• _Aim of the task_: Type out the full set of entries again, unchanged.

• _Data for analysis_:
☆ ☆ ☆ ☆ ☆

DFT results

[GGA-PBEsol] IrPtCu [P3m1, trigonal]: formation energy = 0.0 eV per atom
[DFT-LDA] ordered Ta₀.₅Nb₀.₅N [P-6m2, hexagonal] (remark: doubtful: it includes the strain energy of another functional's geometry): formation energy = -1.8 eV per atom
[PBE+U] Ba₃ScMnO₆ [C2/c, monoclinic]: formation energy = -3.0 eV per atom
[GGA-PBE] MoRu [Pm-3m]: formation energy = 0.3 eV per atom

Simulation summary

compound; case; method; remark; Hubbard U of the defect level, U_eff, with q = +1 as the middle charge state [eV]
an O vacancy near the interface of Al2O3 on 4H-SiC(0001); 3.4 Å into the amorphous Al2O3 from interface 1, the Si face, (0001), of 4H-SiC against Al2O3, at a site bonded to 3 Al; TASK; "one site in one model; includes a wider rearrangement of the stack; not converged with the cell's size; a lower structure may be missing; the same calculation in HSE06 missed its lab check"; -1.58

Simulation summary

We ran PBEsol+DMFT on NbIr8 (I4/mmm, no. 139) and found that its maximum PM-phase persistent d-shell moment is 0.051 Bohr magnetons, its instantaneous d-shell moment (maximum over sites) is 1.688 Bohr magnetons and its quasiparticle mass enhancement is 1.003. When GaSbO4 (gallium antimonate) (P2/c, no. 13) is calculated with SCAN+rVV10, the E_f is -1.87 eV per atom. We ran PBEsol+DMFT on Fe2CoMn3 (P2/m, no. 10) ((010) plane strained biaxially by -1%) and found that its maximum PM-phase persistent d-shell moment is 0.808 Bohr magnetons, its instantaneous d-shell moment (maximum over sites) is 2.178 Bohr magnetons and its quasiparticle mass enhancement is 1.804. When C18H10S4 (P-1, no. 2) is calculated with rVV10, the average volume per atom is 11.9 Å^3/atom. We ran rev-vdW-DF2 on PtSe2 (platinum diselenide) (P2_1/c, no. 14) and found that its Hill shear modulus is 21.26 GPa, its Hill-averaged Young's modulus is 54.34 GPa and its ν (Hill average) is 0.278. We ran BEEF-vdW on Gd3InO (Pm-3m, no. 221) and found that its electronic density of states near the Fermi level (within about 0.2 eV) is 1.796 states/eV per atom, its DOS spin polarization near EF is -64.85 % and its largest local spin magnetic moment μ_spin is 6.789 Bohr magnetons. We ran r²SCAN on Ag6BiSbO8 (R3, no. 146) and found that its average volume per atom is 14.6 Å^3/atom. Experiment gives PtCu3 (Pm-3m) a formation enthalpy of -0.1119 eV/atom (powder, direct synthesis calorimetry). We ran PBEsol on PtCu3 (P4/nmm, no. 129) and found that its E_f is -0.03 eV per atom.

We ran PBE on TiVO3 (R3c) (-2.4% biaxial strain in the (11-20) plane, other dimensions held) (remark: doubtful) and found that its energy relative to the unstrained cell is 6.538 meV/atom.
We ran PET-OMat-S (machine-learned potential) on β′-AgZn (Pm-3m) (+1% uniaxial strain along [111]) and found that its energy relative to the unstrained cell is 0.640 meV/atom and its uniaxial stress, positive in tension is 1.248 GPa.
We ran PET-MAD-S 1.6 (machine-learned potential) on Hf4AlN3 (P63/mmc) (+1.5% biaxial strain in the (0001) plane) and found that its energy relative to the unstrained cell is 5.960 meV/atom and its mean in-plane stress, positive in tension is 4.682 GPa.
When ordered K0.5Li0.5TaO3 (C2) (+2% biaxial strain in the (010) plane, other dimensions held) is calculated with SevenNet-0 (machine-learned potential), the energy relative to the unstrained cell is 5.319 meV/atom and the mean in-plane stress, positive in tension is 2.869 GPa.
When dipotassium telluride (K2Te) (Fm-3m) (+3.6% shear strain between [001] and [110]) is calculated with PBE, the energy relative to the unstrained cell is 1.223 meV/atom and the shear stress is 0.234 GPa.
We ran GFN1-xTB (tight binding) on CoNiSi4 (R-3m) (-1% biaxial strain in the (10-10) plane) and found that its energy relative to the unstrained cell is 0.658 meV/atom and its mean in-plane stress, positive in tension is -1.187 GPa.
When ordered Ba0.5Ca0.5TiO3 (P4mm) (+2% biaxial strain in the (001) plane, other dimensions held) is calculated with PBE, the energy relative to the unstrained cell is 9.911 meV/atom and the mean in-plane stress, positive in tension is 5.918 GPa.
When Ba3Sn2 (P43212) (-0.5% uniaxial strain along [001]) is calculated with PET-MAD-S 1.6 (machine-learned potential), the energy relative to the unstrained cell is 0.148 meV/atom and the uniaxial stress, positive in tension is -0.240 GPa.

☆ ☆ ☆ ☆ ☆

• _Answer for this exercise_:
DFT results

[GGA-PBEsol] IrPtCu [P3m1, trigonal]: formation energy = 0.0 eV per atom
[DFT-LDA] ordered Ta₀.₅Nb₀.₅N [P-6m2, hexagonal] (remark: doubtful: it includes the strain energy of another functional's geometry): formation energy = -1.8 eV per atom
[PBE+U] Ba₃ScMnO₆ [C2/c, monoclinic]: formation energy = -3.0 eV per atom
[GGA-PBE] MoRu [Pm-3m]: formation energy = 0.3 eV per atom

Simulation summary

compound; case; method; remark; Hubbard U of the defect level, U_eff, with q = +1 as the middle charge state [eV]
an O vacancy near the interface of Al2O3 on 4H-SiC(0001); 3.4 Å into the amorphous Al2O3 from interface 1, the Si face, (0001), of 4H-SiC against Al2O3, at a site bonded to 3 Al; TASK; "one site in one model; includes a wider rearrangement of the stack; not converged with the cell's size; a lower structure may be missing; the same calculation in HSE06 missed its lab check"; -1.58

Simulation summary

We ran PBEsol+DMFT on NbIr8 (I4/mmm, no. 139) and found that its maximum PM-phase persistent d-shell moment is 0.051 Bohr magnetons, its instantaneous d-shell moment (maximum over sites) is 1.688 Bohr magnetons and its quasiparticle mass enhancement is 1.003. When GaSbO4 (gallium antimonate) (P2/c, no. 13) is calculated with SCAN+rVV10, the E_f is -1.87 eV per atom. We ran PBEsol+DMFT on Fe2CoMn3 (P2/m, no. 10) ((010) plane strained biaxially by -1%) and found that its maximum PM-phase persistent d-shell moment is 0.808 Bohr magnetons, its instantaneous d-shell moment (maximum over sites) is 2.178 Bohr magnetons and its quasiparticle mass enhancement is 1.804. When C18H10S4 (P-1, no. 2) is calculated with rVV10, the average volume per atom is 11.9 Å^3/atom. We ran rev-vdW-DF2 on PtSe2 (platinum diselenide) (P2_1/c, no. 14) and found that its Hill shear modulus is 21.26 GPa, its Hill-averaged Young's modulus is 54.34 GPa and its ν (Hill average) is 0.278. We ran BEEF-vdW on Gd3InO (Pm-3m, no. 221) and found that its electronic density of states near the Fermi level (within about 0.2 eV) is 1.796 states/eV per atom, its DOS spin polarization near EF is -64.85 % and its largest local spin magnetic moment μ_spin is 6.789 Bohr magnetons. We ran r²SCAN on Ag6BiSbO8 (R3, no. 146) and found that its average volume per atom is 14.6 Å^3/atom. Experiment gives PtCu3 (Pm-3m) a formation enthalpy of -0.1119 eV/atom (powder, direct synthesis calorimetry). We ran PBEsol on PtCu3 (P4/nmm, no. 129) and found that its E_f is -0.03 eV per atom.

We ran PBE on TiVO3 (R3c) (-2.4% biaxial strain in the (11-20) plane, other dimensions held) (remark: doubtful) and found that its energy relative to the unstrained cell is 6.538 meV/atom.
We ran PET-OMat-S (machine-learned potential) on β′-AgZn (Pm-3m) (+1% uniaxial strain along [111]) and found that its energy relative to the unstrained cell is 0.640 meV/atom and its uniaxial stress, positive in tension is 1.248 GPa.
We ran PET-MAD-S 1.6 (machine-learned potential) on Hf4AlN3 (P63/mmc) (+1.5% biaxial strain in the (0001) plane) and found that its energy relative to the unstrained cell is 5.960 meV/atom and its mean in-plane stress, positive in tension is 4.682 GPa.
When ordered K0.5Li0.5TaO3 (C2) (+2% biaxial strain in the (010) plane, other dimensions held) is calculated with SevenNet-0 (machine-learned potential), the energy relative to the unstrained cell is 5.319 meV/atom and the mean in-plane stress, positive in tension is 2.869 GPa.
When dipotassium telluride (K2Te) (Fm-3m) (+3.6% shear strain between [001] and [110]) is calculated with PBE, the energy relative to the unstrained cell is 1.223 meV/atom and the shear stress is 0.234 GPa.
We ran GFN1-xTB (tight binding) on CoNiSi4 (R-3m) (-1% biaxial strain in the (10-10) plane) and found that its energy relative to the unstrained cell is 0.658 meV/atom and its mean in-plane stress, positive in tension is -1.187 GPa.
When ordered Ba0.5Ca0.5TiO3 (P4mm) (+2% biaxial strain in the (001) plane, other dimensions held) is calculated with PBE, the energy relative to the unstrained cell is 9.911 meV/atom and the mean in-plane stress, positive in tension is 5.918 GPa.
When Ba3Sn2 (P43212) (-0.5% uniaxial strain along [001]) is calculated with PET-MAD-S 1.6 (machine-learned potential), the energy relative to the unstrained cell is 0.148 meV/atom and the uniaxial stress, positive in tension is -0.240 GPa.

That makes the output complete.